A group of twenty young men decide they want to be soldiers. They vary in age and life-experience but the one thing they have in common is that none has ever fired a gun or faced an enemy.
But these are keen young men. They find each other on the internet and form a self-help group, promising each other to understand their dreams and to be kind in pointing at each other’s faults.
Of course, since none of the participants actually knows how to strip a rifle, or how to fire a gun from cover, they make rather bad soldiers. In their first engagement they all die.
A group of twenty or so men and women decide they want to be writers. They vary in age and life-experience but the one thing they have in common is that none has ever been seriously taught creative writing, or written extensively or submitted, or been published.
But these are keen young aspiring writers. They find each other on the internet and form a self-help group, promising each other to understand their respective dreams and to be kind in pointing at each other’s faults.
Of course, since none of the participants actually knows how to strip down a story, or how to write well, how to edit, they make rather bad writers. In their first engagement with reality they fail miserably.
Another twenty aspiring soldiers enlist and find themselves drilling, going on runs, doing callisthenics. “Why?” they cry out. They just want to have guns and go shoot the bad guys. Their hard-bitten Sergeant tells them they are not ready. They are not fit. They are not tough. They are not trained in self-defence or military craft. They need months, probably years to become ordinary soldiers, and then, if they work and work at their craft as green new members of their units, one day they might actually be good soldiers. They might survive long enough to be tough old soldiers like their sergeant. One day they might teach a new batch of kids.
But why should we believe you, they wonder? What makes you special, Sergeant?
Well, I was like you once. I was naïve, stupid, green and untrained. An old war-horse of a sergeant taught me first how to stay alive, second how to protect my comrades, third how to get better and maximise my chances in combat.
And he points to his medals (if his presence isn’t enough) and the recruits read of his exploits. They know he has been under fire and survived. He shows them that he can strip a rifle in fifteen seconds, put it together in another fifteen. He shows them he can knock down the biggest man in the group without breaking sweat.
If beginning writers work solely with other beginning writers, they have no mentors, no experience to call on. If a more forceful or more outspoken beginner makes a statement of “fact” in error the less forceful and more easily-led might well accept that fact and cement the error. Since one of the stronger voices says this, and others in the group concur, bad habits become routine and widespread.
Beginning writers seeking out other beginning writers is at best naïve, at worse, stupidity.

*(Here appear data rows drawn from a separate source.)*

Surrogate-model predictions:

ML-r2SCAN+rVV10 gives the Ti (0001) (P6<sub>3</sub>/mmc)/SrF<sub>2</sub> (110) (Fm-3m) interface (remark: this method failed a lab check) a work of separation of 0.95 J/m². ML-r2SCAN+rVV10 with HSE06 band edges predicts that monolayer phosphorene on WSi2(110) (remark: this method failed a lab check) has an electron barrier of 0.50 eV. ML-r2SCAN with hybrid band edges gives amorphous Nb0.9Sc0.1O2.4 on 4H-SiC (remark: a learned potential made the glass; this method failed a lab check) an electron barrier of -0.16 eV. ML-r2SCANh predicts that orthorhombic CuCd<sub>4</sub>Sr<sub>3</sub>O<sub>8</sub> (Pbcm) has an electronic permittivity of 4.43. an ML model of the study of a defect (r2SCAN, against HSE06's band edges, with one trapped carrier's self-interaction removed) predicts that a Li interstitial (Li<sub>i</sub>) in trigonal GeO<sub>2</sub> (P3<sub>2</sub>21) (remark: further charges may be stable) has a defect's formation energy in mid-gap, under the growth that favours it of -0.81 eV. ML-r2SCAN+rVV10 with HSE06 band edges gives monolayer MoTe2 on Nb(100) (remark: this method failed a lab check) an electron barrier of 0.66 eV. ML-r2SCAN+rVV10 gives a-Si<sub>0.56</sub>B<sub>0.26</sub>Ca<sub>0.18</sub>O<sub>1.38</sub>N<sub>0.21</sub> (remark: a learned potential made the glass) a Young's modulus of 68 GPa. ML-r2SCAN+rVV10 predicts that the (011) surface of Zn2InN (P21/m) has a surface energy of 0.76 J/m2. ML-r2SCAN gives rhombohedral Mo<sub>2</sub>MnTi<sub>2</sub> (R-3m) a shear modulus of 68 GPa. ML-r2SCAN gives the (101) face of orthorhombic SnCa (Cmcm) a surface energy of 0.58 J/m2. ML-r2SCAN with HSE06 band edges gives a Se-on-Zn antisite (SeZn) in cubic ZnCd<sub>3</sub>Se<sub>4</sub> (P-43m) (remark: further charges may be stable) a transition level above valence band (+1/0) of 0.51 eV. ML-HSE06 with spin–orbit coupling gives the Ga<sub>0.125</sub>In<sub>0.875</sub>As–Al<sub>0.6875</sub>Ga<sub>0.3125</sub>As<sub>0.75</sub>Sb<sub>0.25</sub> heterointerface on a (001) InP substrate (remark: this method failed a lab check) an electron barrier from the first layer into the second of 1.02 eV. ML-HSE06 gives a native fluorine interstitial (Fᵢ) in BaNbF₇ (#205) (remark: further charges may be stable) a transition level above valence band (+1/0) of 1.69 eV. an ML model of a dielectric-dependent hybrid with spin–orbit coupling gives LaAl0.5Sc0.5O3/K0.5Na0.5TaO3 on SrHfO3(001) (remark: this method failed a lab check) an electron barrier from the first layer into the second of -2.39 eV. ML-r2SCAN with hybrid band edges predicts that a film of amorphous Al<sub>0.7</sub>Si<sub>0.3</sub>N<sub>1.1</sub> on GaN (remark: a learned potential made the glass; this method failed a lab check) has an electron barrier of 1.40 eV. ML-r2SCAN+U+rVV10 and HSE06 gives FeOF (Cmcm) a static permittivity of 12.4. ML-r2SCAN+rVV10 with HSE06 band edges gives Ce(111) on Si-ended La2SiO5(010) (X1 oxyorthosilicate structure) an electron barrier of 1.32 eV. ML-r2SCAN gives a-La<sub>0.62</sub>Mg<sub>0.38</sub>O<sub>0.8</sub>N<sub>0.34</sub> (remark: a learned potential made the glass) a formation energy of -2.36 eV/atom. ML-r2SCAN+rVV10 with HSE06 band edges gives the TaN (110)/monolayer PbI<sub>2</sub> contact (remark: this method failed a lab check) an electron barrier of 1.04 eV. ML-HSE06 with spin–orbit coupling gives the Ga<sub>0.875</sub>In<sub>0.125</sub>As–AlSb<sub>0.625</sub>As<sub>0.375</sub> heterointerface on a (110) InP substrate (remark: this method failed a lab check) an electron barrier from the first layer into the second of 0.77 eV. ML-HSE06 with spin–orbit coupling gives the In<sub>0.25</sub>Ga<sub>0.75</sub>As<sub>0.75</sub>P<sub>0.25</sub>–AlAs heterointerface on a (001) InP substrate (remark: this method failed a lab check) a hole barrier from the first layer into the second of 0.45 eV. ML-r2SCAN+U gives MgFe(SeO3)2 (P-421c) (at 300 K) an isotopically pure lattice thermal conductivity of 2.73 W/(m K). ML-r2SCAN+rVV10 predicts that a-Al<sub>0.54</sub>Si<sub>0.29</sub>Hf<sub>0.17</sub>O<sub>0.78</sub>N<sub>0.64</sub> (remark: a learned potential made the glass) has a density of 4.47 g/cm³. ML-r2SCAN predicts that the (010) surface of MgGaSiN3 (Cc) has an ionization energy of 5.36 eV. ML-r2SCAN+rVV10 gives the (10-1) face of monoclinic Bi<sub>7</sub>Hg<sub>4</sub>In<sub>4</sub>Cs<sub>8</sub>Sb (C2/m) a surface energy of 0.28 J/m2. ML-r2SCAN predicts that Ba in Rh at 550 K has a free energy of segregation to grain boundaries of -2.17 eV. ML-r2SCAN predicts that K3TlP2 (Ibam) has a bulk modulus of 20.0 GPa. ML-r2SCAN gives the (113) face of tetragonal Ti<sub>3</sub>Ta (P4/mmm) a surface energy of 2.16 J/m2. ML-r2SCAN gives triclinic CuGeSO<sub>2</sub> (P-1) a mean electron mass of 4.9 m_e. ML-HSE06 with spin–orbit coupling predicts that the Cd<sub>0.1875</sub>Zn<sub>0.8125</sub>S–Zn<sub>0.8125</sub>Cd<sub>0.0625</sub>Mg<sub>0.125</sub>Se heterointerface on a (001) ZnS<sub>0.5</sub>Se<sub>0.5</sub> substrate (remark: this method failed a lab check) has a hole barrier from the first layer into the second of -0.66 eV. ML-r2SCAN with HSE06's shift gives amorphous Ag<sub>65</sub>Ge<sub>24</sub>Sb<sub>11</sub> alloy (remark: a learned potential made the glass; this method failed a lab check) a predicted Tauc gap of 1.33 eV. ML-r2SCAN predicts that Rb4CuV5O15Br (P-1) has a shear modulus of 14.2 GPa.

Q: What does ML-r2SCAN shifted to the HSE06 gap give for Ba2AcAlO5 (I4/mcm)?
A: The index of refraction at 589 nm for light polarized perpendicular to the c-axis is 1.9.

Q: What does ML-r2SCAN shifted to the HSE06 gap give for the potassium europium bismuth oxide K3EuBi2O6 (P-3m1, trigonal)?
A: The index of refraction at 589 nm for light polarized perpendicular to the c-axis is 1.9.

Task: estimate the ML-r2SCAN shifted to the HSE06 gap result for RaCa(CO3)F2 (P63/m, hexagonal).
Answer: index of refraction at 589 nm for light polarized perpendicular to the c-axis 1.7

Task: estimate the ML-r2SCAN+rVV10 shifted to the HSE06 gap result for ScInGeBr6 (P312, trigonal).
Answer: index of refraction at 589 nm for light polarized perpendicular to the c-axis 2.3

Task: estimate the ML-r2SCAN shifted to the HSE06 gap result for BaSrYBiO6 (P42/n).
Answer: index of refraction at 589 nm for light polarized perpendicular to the c-axis 2.0

Task: estimate the ML-r2SCAN+U shifted to the HSE06 gap result for the bismuth silver nickel fluoride BiAgNiF6 (P-31c, trigonal).
Answer: index of refraction at 589 nm for light polarized perpendicular to the c-axis 1.7

Q: What does ML-r2SCAN shifted to the HSE06 gap give for the cesium erbium oxide CsErO2 (R-3m, rhombohedral)?
A: The index of refraction at 589 nm for light polarized perpendicular to the c-axis is 2.0.

Q: What does ML-r2SCAN+rVV10 shifted to the HSE06 gap give for the potassium cadmium phosphide K4CdP2 (R-3m, rhombohedral)?
A: The index of refraction at 589 nm for light polarized perpendicular to the c-axis is 2.3.

Q: What does ML-r2SCAN shifted to the HSE06 gap give for Mg5Zr2TiZnNi4Sb8 (I-4)?
A: The index of refraction at 589 nm for light polarized perpendicular to the c-axis is 4.4.

Q: What does ML-r2SCAN shifted to the HSE06 gap give for Tl2Ba(SeO4)2 (R-3m, rhombohedral)?
A: The index of refraction at 589 nm for light polarized perpendicular to the c-axis is 1.9.

Task: estimate the ML-r2SCAN shifted to the HSE06 gap result for RbMnPuO6 (P312).
Answer: index of refraction at 589 nm for light polarized perpendicular to the c-axis 2.4

Q: What does ML-r2SCAN shifted to the HSE06 gap give for HgPdTeO6 (P-31c, trigonal)?
A: The index of refraction at 589 nm for light polarized perpendicular to the c-axis is 2.6.

Task: estimate the ML-r2SCAN+rVV10 shifted to the HSE06 gap result for the potassium lanthanum telluride KLaTe2 (R-3m, rhombohedral).
Answer: index of refraction at 589 nm for light polarized perpendicular to the c-axis 2.8

Q: What does ML-r2SCAN+rVV10 shifted to the HSE06 gap give for Sn2TeH2 (R-3m, rhombohedral)?
A: The index of refraction at 589 nm for light polarized perpendicular to the c-axis is 5.0.

Task: estimate the ML-r2SCAN+U shifted to the HSE06 gap result for the nickel magnesium fluoride NiMgF6 (P-31c, trigonal).
Answer: index of refraction at 589 nm for light polarized perpendicular to the c-axis 1.8

Q: What does ML-r2SCAN shifted to the HSE06 gap give for the barium copper uranium oxide Ba2CuUO6 (I4/m, tetragonal)?
A: The index of refraction at 589 nm for light polarized perpendicular to the c-axis is 2.2.

Q: What does ML-r2SCAN+rVV10 shifted to the HSE06 gap give for the cesium potassium calcium phosphide CsKCa2P2 (P4mm, tetragonal)?
A: The index of refraction at 589 nm for light polarized perpendicular to the c-axis is 2.6.

Task: estimate the ML-r2SCAN+rVV10 shifted to the HSE06 gap result for Sr2TeI2 (R-3m, rhombohedral).
Answer: index of refraction at 589 nm for light polarized perpendicular to the c-axis 2.1

Task: estimate the ML-r2SCAN+rVV10 shifted to the HSE06 gap result for Rb3TlI4 (I4/mmm).
Answer: index of refraction at 589 nm for light polarized perpendicular to the c-axis 1.9

Q: What does ML-r2SCAN+U shifted to the HSE06 gap give for the thallium manganese fluoride Tl4MnF6 (R-3c, rhombohedral)?
A: The index of refraction at 589 nm for light polarized perpendicular to the c-axis is 1.9.

Q: What does ML-r2SCAN shifted to the HSE06 gap give for Cs4IrSe4 (I4/m)?
A: The index of refraction at 589 nm for light polarized perpendicular to the c-axis is 2.5.

Q: What does ML-r2SCAN+U shifted to the HSE06 gap give for Li6RhO5Br (I-4m2, tetragonal)?
A: The index of refraction at 589 nm for light polarized perpendicular to the c-axis is 2.2.

Q: What does ML-r2SCAN shifted to the HSE06 gap give for K2In2P2O (I4/mmm, tetragonal)?
A: The index of refraction at 589 nm for light polarized perpendicular to the c-axis is 3.1.

Task: estimate the ML-r2SCAN+rVV10 shifted to the HSE06 gap result for SrMn2Sb2 (P-3m1).
Answer: index of refraction at 589 nm for light polarized perpendicular to the c-axis 3.9

Task: estimate the ML-r2SCAN+rVV10 shifted to the HSE06 gap result for Si8H16Cu4I4Se4 (P4/n, tetragonal).
Answer: index of refraction at 589 nm for light polarized perpendicular to the c-axis 2.3

Task: estimate the ML-r2SCAN shifted to the HSE06 gap result for neodymium heptatantalate (P-6c2, hexagonal).
Answer: index of refraction at 589 nm for light polarized perpendicular to the c-axis 2.2

Task: estimate the ML-r2SCAN+rVV10 shifted to the HSE06 gap result for K2MgGeTe2O2 (I-42m, tetragonal).
Answer: index of refraction at 589 nm for light polarized perpendicular to the c-axis 2.3

Q: What does ML-r2SCAN+rVV10 shifted to the HSE06 gap give for Ta3TeBr4Cl3 (P3m1, trigonal)?
A: The index of refraction at 589 nm for light polarized perpendicular to the c-axis is 2.4.

Q: What does ML-r2SCAN+rVV10 shifted to the HSE06 gap give for K2AuCl5 (I4mm)?
A: The index of refraction at 589 nm for light polarized perpendicular to the c-axis is 2.0.

Task: estimate the ML-r2SCAN+rVV10 shifted to the HSE06 gap result for the yttrium silver telluride YAgTe2 (R-3m, rhombohedral).
Answer: index of refraction at 589 nm for light polarized perpendicular to the c-axis 3.7

Task: estimate the ML-r2SCAN shifted to the HSE06 gap + spin-orbit coupling result for the thallium ytterbium iodide Tl4YbI6 (R-3c, rhombohedral).
Answer: index of refraction at 589 nm for light polarized perpendicular to the c-axis 2.4

Task: estimate the ML-r2SCAN+rVV10 shifted to the HSE06 gap result for Fr6Ca3LaAg3Bi6 (R-3).
Answer: index of refraction at 589 nm for light polarized perpendicular to the c-axis 4.0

Neural-network predictions for known or invented materials:

amorphous Al$_2$O$_3$–La$_2$O$_3$–SiO$_2$ (40.7 mol% Al$_2$O$_3$, 22 mol% La$_2$O$_3$, 37.4 mol% SiO$_2$) by ML-r²SCAN (remark: a learned potential made the glass) => formation energy -3.27 eV per atom
amorphous Ge$_{16}$As$_{39}$Se$_{36}$S$_9$ (at.%) by ML-r²SCAN+D3 (remark: a learned potential made the glass) => formation energy -0.05 eV per atom
amorphous SiO$_2$–TiO$_2$–Ta$_2$O$_5$ (50.8 mol% SiO$_2$, 45.6 mol% TiO$_2$, 3.6 mol% Ta$_2$O$_5$) by ML-r²SCAN (remark: a learned potential made the glass) => formation energy -2.94 eV per atom
amorphous Al$_2$O$_3$–Ta$_2$O$_5$–La$_2$O$_3$ (58 mol% Al$_2$O$_3$, 34 mol% Ta$_2$O$_5$, 8 mol% La$_2$O$_3$) by ML-r²SCAN (remark: a learned potential made the glass) => formation energy -3.12 eV per atom
amorphous TeO$_2$–Sc$_2$O$_3$–TiO$_2$ (68.7 mol% TeO$_2$, 22.7 mol% Sc$_2$O$_3$, 8.6 mol% TiO$_2$) by ML-r²SCAN (remark: a learned potential made the glass) => formation energy -2.19 eV per atom
amorphous Al48Sr26Si16Ti10 oxide by ML-r²SCAN (remark: a learned potential made the glass) => formation energy -3.19 eV per atom
amorphous Ge32As28Te28Se12 by ML-r²SCAN+D3 (remark: a learned potential made the glass) => formation energy 0.05 eV per atom
amorphous Si$_{0.79}$Y$_{0.16}$Al$_{0.05}$O$_{1.65}$N$_{0.16}$ by ML-r²SCAN (remark: a learned potential made the glass) => formation energy -2.85 eV per atom
amorphous SiO$_2$–Al$_2$O$_3$–SrO (78.6 mol% SiO$_2$, 15.6 mol% Al$_2$O$_3$, 5.8 mol% SrO) by ML-r²SCAN (remark: a learned potential made the glass) => formation energy -2.99 eV per atom
amorphous As13Ge6Te81 by ML-r²SCAN+D3 (remark: a learned potential made the glass) => formation energy 0.11 eV per atom
amorphous Ge24Sb15Se61 by ML-r²SCAN+D3 (remark: a learned potential made the glass) => formation energy -0.18 eV per atom
amorphous Si$_{0.54}$Y$_{0.32}$Sc$_{0.14}$O$_{1.22}$N$_{0.37}$ by ML-r²SCAN (remark: a learned potential made the glass) => formation energy -2.85 eV per atom
amorphous SiO$_2$–Al$_2$O$_3$–Y$_2$O$_3$ (78 mol% SiO$_2$, 18.9 mol% Al$_2$O$_3$, 3 mol% Y$_2$O$_3$) by ML-r²SCAN (remark: a learned potential made the glass) => formation energy -3.00 eV per atom
amorphous Mg$_{0.61}$Si$_{0.29}$Ta$_{0.1}$O$_{0.8}$N$_{0.43}$ by ML-r²SCAN (remark: a learned potential made the glass) => formation energy -2.23 eV per atom
amorphous As$_{70}$Si$_{30}$ by ML-r²SCAN+D3 (remark: a learned potential made the glass) => formation energy -0.16 eV per atom
amorphous Ge$_{21}$Te$_{53}$Se$_{26}$ (at.%) by ML-r²SCAN+D3 (remark: a learned potential made the glass) => formation energy 0.00 eV per atom
amorphous Ge$_{76}$Si$_9$As$_9$Sb$_6$ (at.%) by ML-r²SCAN+D3 (remark: a learned potential made the glass) => formation energy -0.11 eV per atom
amorphous Si$_{0.65}$Sc$_{0.3}$La$_{0.05}$O$_{1.13}$N$_{0.46}$ by ML-r²SCAN (remark: a learned potential made the glass) => formation energy -2.58 eV per atom
amorphous Ga$_{19}$Ge$_{15}$S$_{66}$ (at.%) by ML-r²SCAN+D3 (remark: a learned potential made the glass) => formation energy -0.42 eV per atom
amorphous Ge$_{32}$Si$_9$Sb$_{19}$S$_{40}$ (at.%) by ML-r²SCAN+D3 (remark: a learned potential made the glass) => formation energy -0.18 eV per atom
amorphous Sr63V19Ti14Si4 oxide by ML-r²SCAN (remark: a learned potential made the glass) => formation energy -3.04 eV per atom
amorphous Al$_2$O$_3$–SiO$_2$–La$_2$O$_3$ (37.4 mol% Al$_2$O$_3$, 47.3 mol% SiO$_2$, 15.3 mol% La$_2$O$_3$) by ML-r²SCAN (remark: a learned potential made the glass) => formation energy -3.21 eV per atom
amorphous Pb$_{31}$Ga$_{15}$Se$_8$S$_{46}$ (at.%) by ML-r²SCAN+D3 (remark: a learned potential made the glass) => formation energy -0.53 eV per atom
amorphous Ge$_{24}$Si$_9$As$_{20}$Sb$_{47}$ (at.%) by ML-r²SCAN+D3 (remark: a learned potential made the glass) => formation energy 0.02 eV per atom
amorphous Ge27Si8Sb8Se32Te25 by ML-r²SCAN+D3 (remark: a learned potential made the glass) => formation energy -0.09 eV per atom
amorphous Si$_7$As$_{15}$Te$_{40}$Se$_{38}$ (at.%) by ML-r²SCAN+D3 (remark: a learned potential made the glass) => formation energy -0.02 eV per atom
amorphous Ge82Al18 oxynitride with 37% N by ML-r²SCAN (remark: a learned potential made the glass) => formation energy -1.65 eV per atom
amorphous Si$_{0.62}$Sc$_{0.38}$O$_{1.1}$N$_{0.47}$ by ML-r²SCAN (remark: a learned potential made the glass) => formation energy -2.58 eV per atom
amorphous SiO$_2$–Y$_2$O$_3$–Ta$_2$O$_5$ (59.2 mol% SiO$_2$, 23.9 mol% Y$_2$O$_3$, 16.9 mol% Ta$_2$O$_5$) by ML-r²SCAN (remark: a learned potential made the glass) => formation energy -3.22 eV per atom
amorphous SiO$_2$–Y$_2$O$_3$–Al$_2$O$_3$ (67.5 mol% SiO$_2$, 19.2 mol% Y$_2$O$_3$, 13.2 mol% Al$_2$O$_3$) by ML-r²SCAN (remark: a learned potential made the glass) => formation energy -3.22 eV per atom
amorphous S71Y29 oxynitride with 37% N by ML-r²SCAN (remark: a learned potential made the glass) => formation energy -1.98 eV per atom
amorphous Sb$_{17}$Se$_{31}$O$_{52}$ (at.%) by ML-r²SCAN+D3 (remark: a learned potential made the glass) => formation energy -0.99 eV per atom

Why, then, does it happen?
It happens because few of these wannabee writers are prepared to face the simple truths about any craft. It takes a sustained effort over an extended period of time, hours and hours of practice, practice, practice for weeks, months, even years to even start to become a writer.
Why not, instead, “hang” with a load of people who will say nice things about me and my work (in return for me saying nice things about them and their work.) Not only that but the more active among us can set up little magazines with editorial standards that almost match our abilities. We can all “be published”.
Our internet groups can grow and we will, of course, be the founder-members, the old-guard, the inner-circle. We will be the leaders of this, in principle, same-old self-help group, just bigger and more glossy (and probably with its own in-house internet magazine publishing the older hands.)